WORK REQUIRED - Repeat the listing below word for word, stopping after the line that contains "Sr2PtH4 (I4/mmm), relaxed in optB88-vdW".

AVAILABLE DATA -

Relaxed structures: Sr2PtH4

Biaxial strain was applied to Sr2PtH4 in the (001) plane. Positive strain is tensile. Indices refer to the conventional cell of the ordered crystal (I4/mmm). The atoms and the rest of the lattice relaxed, so that the only stress is the imposed one.

Sr2PtH4 (I4/mmm), relaxed in LDA+SOC (our DFT code):
{"group": "I4/mmm", "cell": {"a": 3.724, "c": 13.604}, "sites": [["H", "4d", 0, 0.5, 0.25], ["H", "4e", 0, 0, 0.1215], ["Pt", "2a", 0, 0, 0], ["Sr", "4e", 0, 0, 0.3578]]}

Sr2PtH4 (I4/mmm), relaxed in vdW-DF3-opt1 (Quantum ESPRESSO):
{"group": "I4/mmm", "cell": {"a": 3.78, "c": 13.812}, "sites": [["H", "4d", 0, 0.5, 0.25], ["H", "4e", 0, 0, 0.1204], ["Pt", "2a", 0, 0, 0], ["Sr", "4e", 0, 0, 0.3567]]}

Sr2PtH4 (I4/mmm), relaxed in N12-SX (VASP):
{"group": "I4/mmm", "cell": {"a": 3.849, "c": 14.008}, "sites": [["H", "4d", 0, 0.5, 0.25], ["H", "4e", 0, 0, 0.1187], ["Pt", "2a", 0, 0, 0], ["Sr", "4e", 0, 0, 0.3553]]}

Sr2PtH4 (I4/mmm), relaxed in optB88-vdW (CP2K):
{"group": "I4/mmm", "cell": {"a": 3.851, "c": 13.967}, "sites": [["H", "4d", 0, 0.5, 0.25], ["H", "4e", 0, 0, 0.1196], ["Pt", "2a", 0, 0, 0], ["Sr", "4e", 0, 0, 0.3559]]}

Sr2PtH4 (I4/mmm), -2% biaxial strain in the (001) plane, relaxed in HSE06 (our DFT code):
{"group": "I4/mmm", "cell": {"a": 3.76, "c": 14.202}, "sites": [["H", "4d", 0, 0.5, 0.25], ["H", "4e", 0, 0, 0.1163], ["Pt", "2a", 0, 0, 0], ["Sr", "4e", 0, 0, 0.3556]]}

Sr2PtH4 (I4/mmm), -2% biaxial strain in the (001) plane, relaxed in PBEsol (VASP):
{"group": "I4/mmm", "cell": {"a": 3.704, "c": 13.97}, "sites": [["H", "4d", 0, 0.5, 0.25], ["H", "4e", 0, 0, 0.1188], ["Pt", "2a", 0, 0, 0], ["Sr", "4e", 0, 0, 0.3574]]}

Sr2PtH4 (I4/mmm), -2% biaxial strain in the (001) plane, relaxed in r2SCAN (our DFT code):
{"group": "I4/mmm", "cell": {"a": 3.752, "c": 14.166}, "sites": [["H", "4d", 0, 0.5, 0.25], ["H", "4e", 0, 0, 0.1164], ["Pt", "2a", 0, 0, 0], ["Sr", "4e", 0, 0, 0.3564]]}

Sr2PtH4 (I4/mmm), -2% biaxial strain in the (001) plane, relaxed in LDA+SOC (our DFT code):
{"group": "I4/mmm", "cell": {"a": 3.65, "c": 13.79}, "sites": [["H", "4d", 0, 0.5, 0.25], ["H", "4e", 0, 0, 0.1198], ["Pt", "2a", 0, 0, 0], ["Sr", "4e", 0, 0, 0.3581]]}

Sr2PtH4 (I4/mmm), -2% biaxial strain in the (001) plane, relaxed in vdW-DF3-opt1 (Quantum ESPRESSO):
{"group": "I4/mmm", "cell": {"a": 3.705, "c": 13.988}, "sites": [["H", "4d", 0, 0.5, 0.25], ["H", "4e", 0, 0, 0.1188], ["Pt", "2a", 0, 0, 0], ["Sr", "4e", 0, 0, 0.357]]}

Sr2PtH4 (I4/mmm), -2% biaxial strain in the (001) plane, relaxed in r2SCAN+D3(BJ) (our DFT code):
{"group": "I4/mmm", "cell": {"a": 3.723, "c": 14.064}, "sites": [["H", "4d", 0, 0.5, 0.25], ["H", "4e", 0, 0, 0.1171], ["Pt", "2a", 0, 0, 0], ["Sr", "4e", 0, 0, 0.3566]]}

Sr2PtH4 (I4/mmm), -2% biaxial strain in the (001) plane, relaxed in optB88-vdW (CP2K):
{"group": "I4/mmm", "cell": {"a": 3.774, "c": 14.129}, "sites": [["H", "4d", 0, 0.5, 0.25], ["H", "4e", 0, 0, 0.1182], ["Pt", "2a", 0, 0, 0], ["Sr", "4e", 0, 0, 0.3563]]}

Sr2PtH4 (I4/mmm), -1% biaxial strain in the (001) plane, relaxed in HSE06 (our DFT code):
{"group": "I4/mmm", "cell": {"a": 3.798, "c": 14.124}, "sites": [["H", "4d", 0, 0.5, 0.25], ["H", "4e", 0, 0, 0.1169], ["Pt", "2a", 0, 0, 0], ["Sr", "4e", 0, 0, 0.3554]]}

Sr2PtH4 (I4/mmm), -1% biaxial strain in the (001) plane, relaxed in PBEsol (VASP):
{"group": "I4/mmm", "cell": {"a": 3.741, "c": 13.883}, "sites": [["H", "4d", 0, 0.5, 0.25], ["H", "4e", 0, 0, 0.1196], ["Pt", "2a", 0, 0, 0], ["Sr", "4e", 0, 0, 0.3572]]}

Sr2PtH4 (I4/mmm), -1% biaxial strain in the (001) plane, relaxed in r2SCAN (our DFT code):
{"group": "I4/mmm", "cell": {"a": 3.791, "c": 14.085}, "sites": [["H", "4d", 0, 0.5, 0.25], ["H", "4e", 0, 0, 0.117], ["Pt", "2a", 0, 0, 0], ["Sr", "4e", 0, 0, 0.3562]]}

Sr2PtH4 (I4/mmm), -1% biaxial strain in the (001) plane, relaxed in LDA+SOC (our DFT code):
{"group": "I4/mmm", "cell": {"a": 3.687, "c": 13.696}, "sites": [["H", "4d", 0, 0.5, 0.25], ["H", "4e", 0, 0, 0.1206], ["Pt", "2a", 0, 0, 0], ["Sr", "4e", 0, 0, 0.358]]}

Sr2PtH4 (I4/mmm), -1% biaxial strain in the (001) plane, relaxed in vdW-DF3-opt1 (Quantum ESPRESSO):
{"group": "I4/mmm", "cell": {"a": 3.743, "c": 13.899}, "sites": [["H", "4d", 0, 0.5, 0.25], ["H", "4e", 0, 0, 0.1196], ["Pt", "2a", 0, 0, 0], ["Sr", "4e", 0, 0, 0.3569]]}

Sr2PtH4 (I4/mmm), -1% biaxial strain in the (001) plane, relaxed in r2SCAN+D3(BJ) (our DFT code):
{"group": "I4/mmm", "cell": {"a": 3.761, "c": 13.98}, "sites": [["H", "4d", 0, 0.5, 0.25], ["H", "4e", 0, 0, 0.1179], ["Pt", "2a", 0, 0, 0], ["Sr", "4e", 0, 0, 0.3564]]}

Sr2PtH4 (I4/mmm), -1% biaxial strain in the (001) plane, relaxed in optB88-vdW (CP2K):
{"group": "I4/mmm", "cell": {"a": 3.812, "c": 14.047}, "sites": [["H", "4d", 0, 0.5, 0.25], ["H", "4e", 0, 0, 0.1189], ["Pt", "2a", 0, 0, 0], ["Sr", "4e", 0, 0, 0.3561]]}

Sr2PtH4 (I4/mmm), +1% biaxial strain in the (001) plane, relaxed in HSE06 (our DFT code):
{"group": "I4/mmm", "cell": {"a": 3.875, "c": 13.974}, "sites": [["H", "4d", 0, 0.5, 0.25], ["H", "4e", 0, 0, 0.1182], ["Pt", "2a", 0, 0, 0], ["Sr", "4e", 0, 0, 0.3548]]}

Sr2PtH4 (I4/mmm), +1% biaxial strain in the (001) plane, relaxed in PBEsol (VASP):
{"group": "I4/mmm", "cell": {"a": 3.817, "c": 13.718}, "sites": [["H", "4d", 0, 0.5, 0.25], ["H", "4e", 0, 0, 0.121], ["Pt", "2a", 0, 0, 0], ["Sr", "4e", 0, 0, 0.3567]]}

Sr2PtH4 (I4/mmm), +1% biaxial strain in the (001) plane, relaxed in r2SCAN (our DFT code):
{"group": "I4/mmm", "cell": {"a": 3.867, "c": 13.928}, "sites": [["H", "4d", 0, 0.5, 0.25], ["H", "4e", 0, 0, 0.1184], ["Pt", "2a", 0, 0, 0], ["Sr", "4e", 0, 0, 0.3557]]}

Sr2PtH4 (I4/mmm), +1% biaxial strain in the (001) plane, relaxed in LDA+SOC (our DFT code):
{"group": "I4/mmm", "cell": {"a": 3.761, "c": 13.516}, "sites": [["H", "4d", 0, 0.5, 0.25], ["H", "4e", 0, 0, 0.1223], ["Pt", "2a", 0, 0, 0], ["Sr", "4e", 0, 0, 0.3576]]}

Sr2PtH4 (I4/mmm), +1% biaxial strain in the (001) plane, relaxed in vdW-DF3-opt1 (Quantum ESPRESSO):
{"group": "I4/mmm", "cell": {"a": 3.818, "c": 13.728}, "sites": [["H", "4d", 0, 0.5, 0.25], ["H", "4e", 0, 0, 0.1211], ["Pt", "2a", 0, 0, 0], ["Sr", "4e", 0, 0, 0.3564]]}

Sr2PtH4 (I4/mmm), +1% biaxial strain in the (001) plane, relaxed in r2SCAN+D3(BJ) (our DFT code):
{"group": "I4/mmm", "cell": {"a": 3.837, "c": 13.818}, "sites": [["H", "4d", 0, 0.5, 0.25], ["H", "4e", 0, 0, 0.1193], ["Pt", "2a", 0, 0, 0], ["Sr", "4e", 0, 0, 0.3559]]}

Sr2PtH4 (I4/mmm), +1% biaxial strain in the (001) plane, relaxed in optB88-vdW (CP2K):
{"group": "I4/mmm", "cell": {"a": 3.889, "c": 13.89}, "sites": [["H", "4d", 0, 0.5, 0.25], ["H", "4e", 0, 0, 0.1203], ["Pt", "2a", 0, 0, 0], ["Sr", "4e", 0, 0, 0.3556]]}

Sr2PtH4 (I4/mmm), +2% biaxial strain in the (001) plane, relaxed in HSE06 (our DFT code):
{"group": "I4/mmm", "cell": {"a": 3.913, "c": 13.902}, "sites": [["H", "4d", 0, 0.5, 0.25], ["H", "4e", 0, 0, 0.1188], ["Pt", "2a", 0, 0, 0], ["Sr", "4e", 0, 0, 0.3545]]}

Sr2PtH4 (I4/mmm), +2% biaxial strain in the (001) plane, relaxed in PBEsol (VASP):
{"group": "I4/mmm", "cell": {"a": 3.855, "c": 13.637}, "sites": [["H", "4d", 0, 0.5, 0.25], ["H", "4e", 0, 0, 0.1218], ["Pt", "2a", 0, 0, 0], ["Sr", "4e", 0, 0, 0.3564]]}

Sr2PtH4 (I4/mmm), +2% biaxial strain in the (001) plane, relaxed in r2SCAN (our DFT code):
{"group": "I4/mmm", "cell": {"a": 3.906, "c": 13.852}, "sites": [["H", "4d", 0, 0.5, 0.25], ["H", "4e", 0, 0, 0.119], ["Pt", "2a", 0, 0, 0], ["Sr", "4e", 0, 0, 0.3553]]}

Sr2PtH4 (I4/mmm), +2% biaxial strain in the (001) plane, relaxed in LDA+SOC (our DFT code):
{"group": "I4/mmm", "cell": {"a": 3.799, "c": 13.43}, "sites": [["H", "4d", 0, 0.5, 0.25], ["H", "4e", 0, 0, 0.123], ["Pt", "2a", 0, 0, 0], ["Sr", "4e", 0, 0, 0.3573]]}

Sr2PtH4 (I4/mmm), +2% biaxial strain in the (001) plane, relaxed in vdW-DF3-opt1 (Quantum ESPRESSO):
{"group": "I4/mmm", "cell": {"a": 3.856, "c": 13.645}, "sites": [["H", "4d", 0, 0.5, 0.25], ["H", "4e", 0, 0, 0.1218], ["Pt", "2a", 0, 0, 0], ["Sr", "4e", 0, 0, 0.3561]]}

Sr2PtH4 (I4/mmm), +2% biaxial strain in the (001) plane, relaxed in r2SCAN+D3(BJ) (our DFT code):
{"group": "I4/mmm", "cell": {"a": 3.875, "c": 13.739}, "sites": [["H", "4d", 0, 0.5, 0.25], ["H", "4e", 0, 0, 0.12], ["Pt", "2a", 0, 0, 0], ["Sr", "4e", 0, 0, 0.3556]]}

Sr2PtH4 (I4/mmm), +2% biaxial strain in the (001) plane, relaxed in N12-SX (VASP):
{"group": "I4/mmm", "cell": {"a": 3.926, "c": 13.859}, "sites": [["H", "4d", 0, 0.5, 0.25], ["H", "4e", 0, 0, 0.1199], ["Pt", "2a", 0, 0, 0], ["Sr", "4e", 0, 0, 0.3545]]}

Sr2PtH4 (I4/mmm), +2% biaxial strain in the (001) plane, relaxed in optB88-vdW (CP2K):
{"group": "I4/mmm", "cell": {"a": 3.928, "c": 13.812}, "sites": [["H", "4d", 0, 0.5, 0.25], ["H", "4e", 0, 0, 0.121], ["Pt", "2a", 0, 0, 0], ["Sr", "4e", 0, 0, 0.3553]]}

Sr2PtH4 (I4/mmm), +2% biaxial strain in the (001) plane, other dimensions held, relaxed in HSE06 (our DFT code):
{"group": "I4/mmm", "cell": {"a": 3.913, "c": 14.049}, "sites": [["H", "4d", 0, 0.5, 0.25], ["H", "4e", 0, 0, 0.1176], ["Pt", "2a", 0, 0, 0], ["Sr", "4e", 0, 0, 0.3544]]}

Sr2PtH4 (I4/mmm), +2% biaxial strain in the (001) plane, other dimensions held, relaxed in PBEsol (VASP):
{"group": "I4/mmm", "cell": {"a": 3.855, "c": 13.799}, "sites": [["H", "4d", 0, 0.5, 0.25], ["H", "4e", 0, 0, 0.1204], ["Pt", "2a", 0, 0, 0], ["Sr", "4e", 0, 0, 0.3564]]}

Sr2PtH4 (I4/mmm), +2% biaxial strain in the (001) plane, other dimensions held, relaxed in r2SCAN (our DFT code):
{"group": "I4/mmm", "cell": {"a": 3.906, "c": 14.006}, "sites": [["H", "4d", 0, 0.5, 0.25], ["H", "4e", 0, 0, 0.1178], ["Pt", "2a", 0, 0, 0], ["Sr", "4e", 0, 0, 0.3553]]}

Sr2PtH4 (I4/mmm), +2% biaxial strain in the (001) plane, other dimensions held, relaxed in LDA+SOC (our DFT code):
{"group": "I4/mmm", "cell": {"a": 3.799, "c": 13.605}, "sites": [["H", "4d", 0, 0.5, 0.25], ["H", "4e", 0, 0, 0.1215], ["Pt", "2a", 0, 0, 0], ["Sr", "4e", 0, 0, 0.3573]]}

Sr2PtH4 (I4/mmm), +2% biaxial strain in the (001) plane, other dimensions held, relaxed in vdW-DF3-opt1 (Quantum ESPRESSO):
{"group": "I4/mmm", "cell": {"a": 3.856, "c": 13.813}, "sites": [["H", "4d", 0, 0.5, 0.25], ["H", "4e", 0, 0, 0.1204], ["Pt", "2a", 0, 0, 0], ["Sr", "4e", 0, 0, 0.356]]}

Sr2PtH4 (I4/mmm), +2% biaxial strain in the (001) plane, other dimensions held, relaxed in r2SCAN+D3(BJ) (our DFT code):
{"group": "I4/mmm", "cell": {"a": 3.875, "c": 13.898}, "sites": [["H", "4d", 0, 0.5, 0.25], ["H", "4e", 0, 0, 0.1186], ["Pt", "2a", 0, 0, 0], ["Sr", "4e", 0, 0, 0.3556]]}

Sr2PtH4 (I4/mmm), +2% biaxial strain in the (001) plane, other dimensions held, relaxed in optB88-vdW (CP2K):
{"group": "I4/mmm", "cell": {"a": 3.928, "c": 13.967}, "sites": [["H", "4d", 0, 0.5, 0.25], ["H", "4e", 0, 0, 0.1197], ["Pt", "2a", 0, 0, 0], ["Sr", "4e", 0, 0, 0.3553]]}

ANSWER -
Relaxed structures: Sr2PtH4

Biaxial strain was applied to Sr2PtH4 in the (001) plane. Positive strain is tensile. Indices refer to the conventional cell of the ordered crystal (I4/mmm). The atoms and the rest of the lattice relaxed, so that the only stress is the imposed one.

Sr2PtH4 (I4/mmm), relaxed in LDA+SOC (our DFT code):
{"group": "I4/mmm", "cell": {"a": 3.724, "c": 13.604}, "sites": [["H", "4d", 0, 0.5, 0.25], ["H", "4e", 0, 0, 0.1215], ["Pt", "2a", 0, 0, 0], ["Sr", "4e", 0, 0, 0.3578]]}

Sr2PtH4 (I4/mmm), relaxed in vdW-DF3-opt1 (Quantum ESPRESSO):
{"group": "I4/mmm", "cell": {"a": 3.78, "c": 13.812}, "sites": [["H", "4d", 0, 0.5, 0.25], ["H", "4e", 0, 0, 0.1204], ["Pt", "2a", 0, 0, 0], ["Sr", "4e", 0, 0, 0.3567]]}

Sr2PtH4 (I4/mmm), relaxed in N12-SX (VASP):
{"group": "I4/mmm", "cell": {"a": 3.849, "c": 14.008}, "sites": [["H", "4d", 0, 0.5, 0.25], ["H", "4e", 0, 0, 0.1187], ["Pt", "2a", 0, 0, 0], ["Sr", "4e", 0, 0, 0.3553]]}

Sr2PtH4 (I4/mmm), relaxed in optB88-vdW (CP2K):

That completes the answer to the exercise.